▸ **Text shown**:

::::::::::

Simple (optimized) neural network compiler for the course of CTO.
Different algorithms are able to produce, in an efficent way, sparse neural networks. Nonetheless, they often deal with in-training sparsification, helping the training to converge in the direction of a sparse result. The rationale behind this work is to offer a sparsification algorithm able to deal with the problem of a-posteriori sparsification: how can we make a neural network sparser, in order to be less computationally heavy on simpler architectures where massive parallelism is not possible, and most of all without training AGAIN a new network? The method uses the Manifold assumption about parameters, namely the idea that every set of parameters induces locally (on the surface of the possible parameters) a distance that quantify the semantic difference represented by the networks. A greedy algorithm is therefore produced, in order to sparsify parameter by parameter the network and after each "epoch" use the differentiability of the aforementioned distance in order to stabilize the noise introduced by the removal of a parameter.
After sparsification, a fundamental key was the production of a compiler able to exploit the gained sparsity. The presenteed compiler is thought to do mainly two things
- Minimize the amount of data transfer during the flow from the input layer to the ooutput layer. The idea is to make the number of data
movements
$\mathcal O(R)$ , where$R$ is the number of registers in the machine (which is way smaller than the cardinality of the address space) - Optimize the allocation in memory in order to preserve as far as possible data locality, constructing a suitable metric to evaluate how much such criteria is respected. This optimization happens through a Simulated Annealing Procedure
The Test
folder contains a training application for the generation of small (dense) MLP neural network.
The enviroment provides a full use case for the sparsification and compilation, from the training to the execution
of the Manifold Based Sparsifying Algorithm , arriving finally to the production of a fully working assembly code for ARM architecture, using an highly optimized ad hoc compiler.
Technical details for the mathematics and the compiler design can be found in the documentation.
In the test folder you can find the network_topology.csv
file, which basically describes the structure of the network.
The only "unusual" thing is that the first layer, in the csv, is represented by the square root of the actual number; this design choice
was made to enforce "easily" that the number of neuron of the first layer has to be a perfect square (since MNIST images are in square format).
If you would like to modify the resolution of input images you can run, in the project main folder the following command
python3 -m Test.dataeng network_topology.csv
Which will generate for you a dataset that can be used to train a network with the given topology. Feel free to make experiments!
Hint : do you want to try lighter or heavier networks? Just modify the topology csv and run this command. The next command are resilient to modifications of the settings, as long they are performed properly.
If you got here you have now a complete dataset to train your model. Training is simple, just run --- again from the folder of the project --- the following
python3 -m Test.train params_folder_name network_topology.csv
This will build a folder named "params_folder_name" inside the test folder, containing the result of the training, in terms of weights and biases.

::::::::::

▸ **Exercise objective**:
Using the text on the neural network compiler, answer these questions in full sentences:
(a) Through what procedure is the allocation in memory optimized?
(b) How is the first layer represented in the csv?
(c) What does the folder named "params_folder_name" contain?

▸ **Data segment**:
::::::::::

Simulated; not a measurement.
{"formula": "Ca2YNbO6", "space_group": "P2_1/c", "property": "electronic permittivity and Born charges", "method": {"name": "HSE06 perturbation theory, with the ions held, on the structure from r²SCAN", "program": "our DFT code", "known_error": "In our tests of HSE06 on 19 crystals without moments, the electronic permittivity was typically 2% from the measured one, and at worst 35% too low."}, "notes": ["Those differ slightly, which adds to the error of any difference between the runs, and can by itself fail a check.", "The indices and the reflectance, at normal incidence, hold well below the gap and above the vibrations, and the polarisability is by Clausius and Mossotti's relation. A single permittivity is a mean over directions, and the single index and the reflectance follow from the mean electronic permittivity. The principal indices are listed lowest first, and the birefringence is their spread.", "Tensors have x along a and y in the plane of a and b, and a Born tensor is that of the atom at its site's listed position, with a row for each direction of the field. An element's sites are numbered in the structure's order.", "The structure's stability wasn't tested in HSE06.", "The remaining notes are on the crystal's structure and ground state.", "In a wide-gap oxide of Ti, V, Nb, Ta, Mo or W, the gap in r²SCAN is typically 0 to 15% below the measured edge of absorption, by our tests."], "caution": "Some of these results are doubtful; see the notes after them.", "structure": {"cell": {"a": 5.582, "b": 5.817, "c": 9.787, "beta": 124.66}, "sites": [["Ca", "4e", 0.2618, 0.0546, 0.7465], ["Y", "2a", 0, 0, 0], ["Nb", "2d", 0.5, 0, 0.5], ["O", "4e", 0.1531, 0.0489, 0.2666], ["O", "4e", 0.2655, 0.6835, 0.0548], ["O", "4e", 0.3877, 0.2148, 0.0663]], "relaxed_in": "r²SCAN", "starting_structure": "a calculated one from the Materials Project"}, "values": {"electronic_permittivity": 4.02, "refractive_index": 2.0, "principal_refractive_indices": [1.989, 2.009, 2.014], "birefringence": 0.025, "reflectance_below_the_gap": 0.112, "electronic_polarisability_Å3_per_formula_unit": 15.6, "electronic_permittivity_tensor": [[4.02, 0, -0.03], [0, 4.05, 0], [-0.03, 0, 3.97]], "born_charges_e": [{"site": "Ca", "mean": 2.4, "tensor": [[2.45, -0.11, -0.1], [-0.19, 2.41, 0.05], [0.04, 0.16, 2.34]]}, {"site": "Y", "mean": 4.38, "tensor": [[4.31, -0.42, 0.58], [0.28, 4.53, 0.1], [-0.44, 0.29, 4.31]]}, {"site": "Nb", "mean": 6.69, "tensor": [[6.74, -0.35, -0.5], [0.12, 6.73, -0.09], [0.21, -0.19, 6.6]]}, {"site": "O1", "mean": -2.64, "tensor": [[-2.04, -0.01, -0.42], [-0.12, -1.75, 0.22], [-0.41, 0.21, -4.12]]}, {"site": "O2", "mean": -2.65, "tensor": [[-3.28, 1.2, 0.26], [1.22, -2.86, -0.11], [0.27, -0.08, -1.81]]}, {"site": "O3", "mean": -2.65, "tensor": [[-2.66, -1.15, 0.22], [-1.19, -3.43, 0.42], [0.22, 0.42, -1.86]]}]}, "ground_state": {"method": "r²SCAN", "program": "our DFT code", "energy_above_hull_meV_per_atom": 10, "magnetic_order": "none"}, "notes_on_the_results": {"notes": ["The field's k-mesh was a little too coarse. So HSE06's response is corrected by two thirds of the change that r²SCAN shows from that mesh to a converged one, since HSE06's electronic permittivity changed by about that share in our tests. Uncorrected, the mean electronic permittivity is 3.99.", "The remaining notes are on the crystal's structure and ground state.", "An estimate puts this formula's other structure higher. It rests on a stored DFT result in VASP's r²SCAN, shifted by a fit to the scale of our DFT code's r²SCAN. Only the shift depends on a structure that a learned potential relaxed."]}, "run_times": {"this_property": ["Our DFT code, HSE06 single point (20 atoms, 12 k-points): 15 s on 16 vCPUs (Intel Xeon).", "Our DFT code, HSE06 DFPT permittivity and Born charges with their ground state (20 atoms, 12 k-points): 4.9 min on 16 vCPUs (Intel Xeon).", "Our DFT code, r²SCAN DFPT permittivity and Born charges with their ground state (20 atoms, 12 k-points): 40 s on 16 vCPUs (Intel Xeon).", "Our DFT code, r²SCAN DFPT permittivity and Born charges with their ground state (20 atoms, 36 k-points, further k-points of its own for the field's response): 4 s on one H100 GPU.", "Together these used 93 vCPU-minutes and 4 s of an H100."]}}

::::::::::

▸ **Solution**:
(a) The allocation in memory is optimized through a Simulated Annealing Procedure.
(b) The first layer is represented by the square root of the actual number.
(c) The folder contains the result of the training, in terms of weights and biases.